#### [Your goal]
Use the Russian Maoist Party's greeting to the MIM and RAIL comrades to answer these questions.
(a) On what date are the comrades congratulated?
(b) Which work by Du Bois does the greeting call brilliant?
(c) Which three figures would be named as most readily identifiable with the North American revolutionary tradition?

#### [Text block]
------------------------
The Russian Maoist Party extends its warm fraternal greetings to the MIM and RAIL comrades at Santa Barbara and wants to congratulate you this February 23, 2001, on two dates, one connected with North America and the other with Russia, but both extremely important to all true communists worldwide.
The first is, of course, the anniversary of W.E.B. Du Bois – one of the most prominent Black leaders in u.$. history, a political thinker of no small caliber, educator, Pan-Africanist, a leading figure in the Communist Party-USA at the time it was still on the proletarian road and, last but not least, a prolific and gifted writer. In many aspects of his political thought, he was the precursor of the current line of MIM (and RAIL) on the so-called “proletariat” in the imperialist countries – a line we of the RMP fully share and believe to be the only truly revolutionary one in contemporary “leftist” politics. That is why we were among the first to become signatories of MIM’s Du Bois anniversary statement, a text seeking to reorganize the international Communist movement along genuinely scientific Marxist lines.
Du Bois’ name and work were extremely popular in the Soviet Union, especially in the Stalin times, and are still fondly remembered by Communists in the ex-USSR. Many of his works, especially his brilliant autobiography, were extensively published here, both in the original and in Russian translation, and formed an essential part of the curriculum of college and university courses in American literature. If one were asked about three figures most readily identifiable in the mind of Communists and anti-imperialists here with the North American revolutionary tradition, one would name John Reed, Albert Rhys Williams and, of course, W.E.B. Du Bois.
It is really a shame that the ultra-revisionist CPUSA of today (no more than a puppet in the hands of the Democratic Party) is trying to claim the name and heritage of Comrade Du Bois as its own. Within the u.$. borders, it is you, comrades, that are the true successors to the legacy and cause of Du Bois and the early CPUSA. It is both your prerogative and responsibility to, as Stalin said, “lift up that banner and proudly carry it onwards. Except you, there is no one to do it.”
------------------------
#### [Supplied records]
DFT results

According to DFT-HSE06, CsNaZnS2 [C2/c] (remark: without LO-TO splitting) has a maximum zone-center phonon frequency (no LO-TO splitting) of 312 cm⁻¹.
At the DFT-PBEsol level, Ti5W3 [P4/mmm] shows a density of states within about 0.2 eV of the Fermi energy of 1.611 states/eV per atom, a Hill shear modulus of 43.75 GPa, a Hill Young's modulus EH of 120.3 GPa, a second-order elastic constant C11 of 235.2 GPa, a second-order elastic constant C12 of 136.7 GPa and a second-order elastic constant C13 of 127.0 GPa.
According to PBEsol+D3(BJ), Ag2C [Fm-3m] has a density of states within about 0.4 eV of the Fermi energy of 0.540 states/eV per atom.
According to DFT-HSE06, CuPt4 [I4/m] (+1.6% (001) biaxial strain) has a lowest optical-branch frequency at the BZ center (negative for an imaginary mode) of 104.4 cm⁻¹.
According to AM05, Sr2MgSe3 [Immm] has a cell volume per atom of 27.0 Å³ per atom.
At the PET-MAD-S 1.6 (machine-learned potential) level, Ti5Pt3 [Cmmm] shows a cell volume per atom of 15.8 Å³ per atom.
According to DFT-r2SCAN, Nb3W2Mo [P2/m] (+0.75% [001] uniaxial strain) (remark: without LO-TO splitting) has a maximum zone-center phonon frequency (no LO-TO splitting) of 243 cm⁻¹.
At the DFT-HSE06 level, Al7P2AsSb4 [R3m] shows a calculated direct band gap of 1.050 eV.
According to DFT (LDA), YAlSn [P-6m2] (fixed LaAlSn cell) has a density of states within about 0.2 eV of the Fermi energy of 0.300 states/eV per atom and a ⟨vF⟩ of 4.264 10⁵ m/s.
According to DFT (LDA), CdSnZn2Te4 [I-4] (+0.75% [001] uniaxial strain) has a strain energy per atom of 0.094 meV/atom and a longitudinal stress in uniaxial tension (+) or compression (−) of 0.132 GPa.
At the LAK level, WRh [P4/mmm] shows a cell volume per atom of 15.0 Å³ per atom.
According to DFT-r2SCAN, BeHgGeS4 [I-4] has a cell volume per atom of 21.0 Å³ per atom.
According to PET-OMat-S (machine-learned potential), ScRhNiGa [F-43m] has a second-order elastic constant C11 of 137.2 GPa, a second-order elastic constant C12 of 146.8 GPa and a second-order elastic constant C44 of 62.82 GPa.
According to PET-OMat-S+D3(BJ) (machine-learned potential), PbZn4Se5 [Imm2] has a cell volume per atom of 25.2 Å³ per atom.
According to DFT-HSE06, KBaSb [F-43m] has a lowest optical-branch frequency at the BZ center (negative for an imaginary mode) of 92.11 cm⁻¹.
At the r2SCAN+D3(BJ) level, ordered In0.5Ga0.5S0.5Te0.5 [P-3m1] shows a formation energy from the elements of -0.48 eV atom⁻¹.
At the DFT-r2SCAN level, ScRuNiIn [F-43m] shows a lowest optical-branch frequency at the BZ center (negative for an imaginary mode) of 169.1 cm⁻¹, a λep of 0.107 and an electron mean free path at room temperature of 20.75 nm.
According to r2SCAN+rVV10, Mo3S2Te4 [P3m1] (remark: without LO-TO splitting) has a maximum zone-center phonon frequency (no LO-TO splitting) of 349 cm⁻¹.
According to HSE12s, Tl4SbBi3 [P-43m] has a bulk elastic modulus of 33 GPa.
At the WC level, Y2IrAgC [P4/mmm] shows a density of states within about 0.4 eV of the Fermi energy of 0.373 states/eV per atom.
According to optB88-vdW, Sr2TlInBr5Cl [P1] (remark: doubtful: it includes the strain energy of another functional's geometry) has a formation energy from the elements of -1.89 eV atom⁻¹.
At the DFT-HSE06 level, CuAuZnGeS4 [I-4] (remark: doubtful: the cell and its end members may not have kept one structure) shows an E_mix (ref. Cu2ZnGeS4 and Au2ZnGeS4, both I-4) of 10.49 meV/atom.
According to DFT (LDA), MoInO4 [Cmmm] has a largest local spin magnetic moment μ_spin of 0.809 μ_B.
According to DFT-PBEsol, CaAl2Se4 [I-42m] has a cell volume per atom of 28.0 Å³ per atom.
------------------------
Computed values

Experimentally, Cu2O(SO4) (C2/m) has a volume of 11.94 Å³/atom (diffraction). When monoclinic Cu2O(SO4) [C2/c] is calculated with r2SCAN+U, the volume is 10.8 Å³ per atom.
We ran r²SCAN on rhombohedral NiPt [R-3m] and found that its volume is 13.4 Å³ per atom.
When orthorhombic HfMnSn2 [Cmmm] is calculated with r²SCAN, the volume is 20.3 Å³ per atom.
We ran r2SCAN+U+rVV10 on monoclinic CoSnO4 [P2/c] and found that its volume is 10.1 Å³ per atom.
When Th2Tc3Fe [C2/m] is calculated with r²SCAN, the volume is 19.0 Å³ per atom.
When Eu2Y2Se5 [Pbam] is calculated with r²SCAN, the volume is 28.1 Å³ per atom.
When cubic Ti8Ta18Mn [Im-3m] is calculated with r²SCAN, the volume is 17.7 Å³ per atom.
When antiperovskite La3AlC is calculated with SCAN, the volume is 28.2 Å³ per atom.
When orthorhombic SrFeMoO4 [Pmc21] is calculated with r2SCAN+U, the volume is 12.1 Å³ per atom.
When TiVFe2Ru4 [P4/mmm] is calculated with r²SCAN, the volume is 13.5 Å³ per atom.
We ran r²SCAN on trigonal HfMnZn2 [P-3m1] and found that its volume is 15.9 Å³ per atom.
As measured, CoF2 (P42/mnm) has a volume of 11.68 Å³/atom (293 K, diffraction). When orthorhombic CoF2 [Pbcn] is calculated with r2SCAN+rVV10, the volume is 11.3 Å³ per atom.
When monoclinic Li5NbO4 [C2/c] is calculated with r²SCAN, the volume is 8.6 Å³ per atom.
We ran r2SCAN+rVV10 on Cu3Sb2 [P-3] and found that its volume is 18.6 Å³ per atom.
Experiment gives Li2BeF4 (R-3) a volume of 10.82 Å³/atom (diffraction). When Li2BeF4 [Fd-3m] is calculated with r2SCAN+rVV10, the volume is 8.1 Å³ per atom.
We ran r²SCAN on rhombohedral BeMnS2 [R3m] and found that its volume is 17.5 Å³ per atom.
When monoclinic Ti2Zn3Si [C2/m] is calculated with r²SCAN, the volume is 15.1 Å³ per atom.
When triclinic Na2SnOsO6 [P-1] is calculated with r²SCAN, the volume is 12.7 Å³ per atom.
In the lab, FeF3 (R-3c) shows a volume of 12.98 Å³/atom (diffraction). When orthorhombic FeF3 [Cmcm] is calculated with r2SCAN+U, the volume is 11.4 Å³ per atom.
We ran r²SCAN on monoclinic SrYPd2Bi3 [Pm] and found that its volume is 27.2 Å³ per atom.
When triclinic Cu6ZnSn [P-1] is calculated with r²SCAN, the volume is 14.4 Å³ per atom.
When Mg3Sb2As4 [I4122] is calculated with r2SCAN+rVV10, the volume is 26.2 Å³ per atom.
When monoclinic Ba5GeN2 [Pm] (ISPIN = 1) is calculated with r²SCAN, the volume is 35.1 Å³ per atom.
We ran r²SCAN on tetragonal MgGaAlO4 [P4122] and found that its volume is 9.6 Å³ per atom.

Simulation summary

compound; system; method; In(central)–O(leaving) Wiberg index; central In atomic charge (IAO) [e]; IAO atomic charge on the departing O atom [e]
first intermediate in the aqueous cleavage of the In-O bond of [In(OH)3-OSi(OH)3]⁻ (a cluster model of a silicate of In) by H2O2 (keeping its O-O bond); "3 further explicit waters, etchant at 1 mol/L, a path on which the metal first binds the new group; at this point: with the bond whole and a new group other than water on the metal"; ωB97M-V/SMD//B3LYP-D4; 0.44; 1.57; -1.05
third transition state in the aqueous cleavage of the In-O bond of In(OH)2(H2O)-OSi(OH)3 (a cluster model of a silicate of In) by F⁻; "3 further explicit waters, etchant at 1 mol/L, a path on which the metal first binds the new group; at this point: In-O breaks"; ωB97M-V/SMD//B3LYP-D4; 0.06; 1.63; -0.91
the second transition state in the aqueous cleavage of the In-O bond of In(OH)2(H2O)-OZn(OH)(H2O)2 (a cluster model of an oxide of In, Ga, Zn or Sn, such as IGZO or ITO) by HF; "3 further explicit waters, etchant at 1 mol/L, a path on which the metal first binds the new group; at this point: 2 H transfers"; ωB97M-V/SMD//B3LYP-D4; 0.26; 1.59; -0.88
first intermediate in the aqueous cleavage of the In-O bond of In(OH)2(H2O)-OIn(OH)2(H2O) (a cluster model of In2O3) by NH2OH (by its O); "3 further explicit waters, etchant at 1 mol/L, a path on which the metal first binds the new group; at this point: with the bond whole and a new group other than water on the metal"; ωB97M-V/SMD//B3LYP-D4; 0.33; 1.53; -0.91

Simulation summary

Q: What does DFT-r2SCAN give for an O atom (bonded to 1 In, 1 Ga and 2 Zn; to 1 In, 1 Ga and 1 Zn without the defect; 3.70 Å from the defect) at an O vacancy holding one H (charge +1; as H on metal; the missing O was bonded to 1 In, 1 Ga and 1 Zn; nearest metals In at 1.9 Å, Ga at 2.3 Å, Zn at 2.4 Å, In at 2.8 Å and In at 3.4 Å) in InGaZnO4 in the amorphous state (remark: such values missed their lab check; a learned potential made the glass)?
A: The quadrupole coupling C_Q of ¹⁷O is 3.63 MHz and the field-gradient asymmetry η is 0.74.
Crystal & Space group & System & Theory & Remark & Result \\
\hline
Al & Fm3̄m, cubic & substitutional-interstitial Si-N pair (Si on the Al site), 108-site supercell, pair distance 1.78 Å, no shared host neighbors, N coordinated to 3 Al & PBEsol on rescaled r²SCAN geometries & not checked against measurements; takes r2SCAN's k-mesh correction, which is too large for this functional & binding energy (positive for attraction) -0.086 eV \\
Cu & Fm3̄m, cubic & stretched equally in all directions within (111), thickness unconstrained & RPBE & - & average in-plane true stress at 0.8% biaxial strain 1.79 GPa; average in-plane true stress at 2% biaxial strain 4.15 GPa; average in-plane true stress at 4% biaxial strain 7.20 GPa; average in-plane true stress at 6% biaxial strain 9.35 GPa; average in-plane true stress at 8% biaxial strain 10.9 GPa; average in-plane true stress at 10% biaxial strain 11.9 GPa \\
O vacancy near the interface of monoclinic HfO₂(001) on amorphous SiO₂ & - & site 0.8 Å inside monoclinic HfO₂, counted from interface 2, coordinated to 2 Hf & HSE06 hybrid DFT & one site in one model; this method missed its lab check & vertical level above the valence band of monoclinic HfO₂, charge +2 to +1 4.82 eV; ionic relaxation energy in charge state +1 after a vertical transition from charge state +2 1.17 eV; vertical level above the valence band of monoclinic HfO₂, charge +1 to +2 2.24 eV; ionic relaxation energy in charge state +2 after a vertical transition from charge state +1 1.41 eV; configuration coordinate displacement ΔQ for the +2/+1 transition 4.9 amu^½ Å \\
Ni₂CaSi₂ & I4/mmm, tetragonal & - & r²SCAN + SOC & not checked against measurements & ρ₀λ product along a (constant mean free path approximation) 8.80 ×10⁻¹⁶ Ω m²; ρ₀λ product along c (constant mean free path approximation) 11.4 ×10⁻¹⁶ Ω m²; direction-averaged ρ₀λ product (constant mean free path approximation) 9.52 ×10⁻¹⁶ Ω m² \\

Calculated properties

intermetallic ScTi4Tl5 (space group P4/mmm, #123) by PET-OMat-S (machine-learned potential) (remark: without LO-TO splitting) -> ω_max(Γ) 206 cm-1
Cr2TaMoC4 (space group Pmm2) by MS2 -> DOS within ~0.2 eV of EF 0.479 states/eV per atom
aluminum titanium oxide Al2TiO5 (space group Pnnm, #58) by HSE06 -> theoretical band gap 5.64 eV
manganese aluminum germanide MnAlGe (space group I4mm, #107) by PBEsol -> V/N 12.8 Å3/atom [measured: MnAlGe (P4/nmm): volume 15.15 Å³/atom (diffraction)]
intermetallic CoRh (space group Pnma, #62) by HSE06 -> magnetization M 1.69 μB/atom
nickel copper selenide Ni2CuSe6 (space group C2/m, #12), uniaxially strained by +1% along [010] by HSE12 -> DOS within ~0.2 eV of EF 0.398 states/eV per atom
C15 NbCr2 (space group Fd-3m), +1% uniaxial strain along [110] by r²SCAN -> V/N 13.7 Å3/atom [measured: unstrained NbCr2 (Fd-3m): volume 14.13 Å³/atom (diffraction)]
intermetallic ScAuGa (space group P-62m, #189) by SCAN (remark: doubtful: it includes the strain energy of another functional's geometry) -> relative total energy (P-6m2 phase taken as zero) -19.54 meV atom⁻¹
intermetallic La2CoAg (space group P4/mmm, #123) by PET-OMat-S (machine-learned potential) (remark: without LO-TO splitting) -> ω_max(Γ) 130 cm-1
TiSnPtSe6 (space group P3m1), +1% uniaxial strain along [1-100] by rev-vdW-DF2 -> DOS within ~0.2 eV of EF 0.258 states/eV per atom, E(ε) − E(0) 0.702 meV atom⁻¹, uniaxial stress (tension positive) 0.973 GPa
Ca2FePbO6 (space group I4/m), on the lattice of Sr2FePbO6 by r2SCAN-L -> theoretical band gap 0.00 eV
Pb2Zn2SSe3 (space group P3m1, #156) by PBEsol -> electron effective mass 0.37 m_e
------------------------
#### [Finished task]
(a) February 23, 2001
(b) His autobiography
(c) John Reed, Albert Rhys Williams and W.E.B. Du Bois